EUOBSERVER / BRUSSELS - The US State Department has said that President Barack Obama's decision not to come to an EU summit in Madrid in May is partly due to confusion arising from the Lisbon Treaty.
State department spokesman Philip J. Crowley told the press in Washington on Tuesday (2 February) that the treaty has made it unclear who the US leader should meet and when.
"Up until recently, they [summits] would occur on six-month intervals, as I recall, with one meeting in Europe and one meeting here. And that was part of - the foundation of that was the rotating presidency within the EU. Now you have a new structure regarding not only the rotating EU presidency, you've got an EU Council president, you've got a European Commission president," he said.
"We are working through this just as Europeans themselves are working through this: When you have a future EU-US summit meeting, who will host it and where will it be held?" he added. "All of this is kind of being reassessed in light of architectural changes in Europe."
The Lisbon Treaty came into force on 1 December. It created the post of a new EU Council president and EU foreign relations chief in order to give the union a stronger voice abroad.
It kept the institution of the rotating EU presidency as well, with the member state holding the chairmanship to do the bulk of behind-the-scenes policy work in Brussels.
The Spanish EU presidency is being closely watched to see how the EU manages the transition into the new power structure. The new EU Council president has taken charge of summits in the EU capital. But Madrid was to share the limelight with a few top-level events at home.
The state department's Mr Crowley said the US and Spain have been in touch "directly" to discuss Mr Obama's decision after Madrid learned about it through the media on Monday.
"Obviously, there's been some disappointment expressed by the government of Spain, and we understand that and we'll be working with them on that," he said.
Spanish Prime Minister Jose Luis Zapatero and Mr Obama are both due to attend the National Prayer Breakfast in Washington on Thursday.
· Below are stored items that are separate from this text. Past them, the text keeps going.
Calculated properties

NaB2CN (Pmmn) by r²SCAN => net moment 0.0 μB per atom
Cs4Pu3O12 (I4/mmm) by r²SCAN => energy of formation -2.3 eV per atom
zirconium dichloride (ZrCl2) (Pnma) by GGA-PBE => density 3.42 g/cm³, energy above competing phases 33 meV/atom, cohesive energy 4.70 eV/atom
NaCl-type copper(I) iodide by r²SCAN+rVV10 => energy of formation 0.0 eV per atom [observed: CuI (F-43m): formation enthalpy = -67.8 kJ/mol (298.15 K)]
actinium chloride (AcCl3) (P6_3/m) by G0W0@r²SCAN => calculated excess of the least direct gap over the band gap by G0W0, before the exciton 0.02 eV
BaB2OF6 (C2) by GGA-PBE => calculated band gap 6.3 eV
RbNbO(AsO4)Cl (P4/nmm) by r²SCAN => volume 19 Å³ per atom
Cs4BiSbCl12 (R-3m), gap: HSE06 by the Bethe-Salpeter equation (on r²SCAN's bands, from HSE06's gap) => photon energy of the first bright exciton (counted from HSE06's gap) 0.67 eV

But no bilateral meeting has been announced so far.
The informal event sees some 3,500 celebrities, businessmen, politicians and religious leaders get together in the US capital each year and is organised by the Fellowship Foundation, a Christian fundamentalist pressure group.
Mr Zapatero, a centre-left secularist, has taken flak for his trip in Spanish media, with the El Pais daily calling his decision to attend the prayer event "shocking."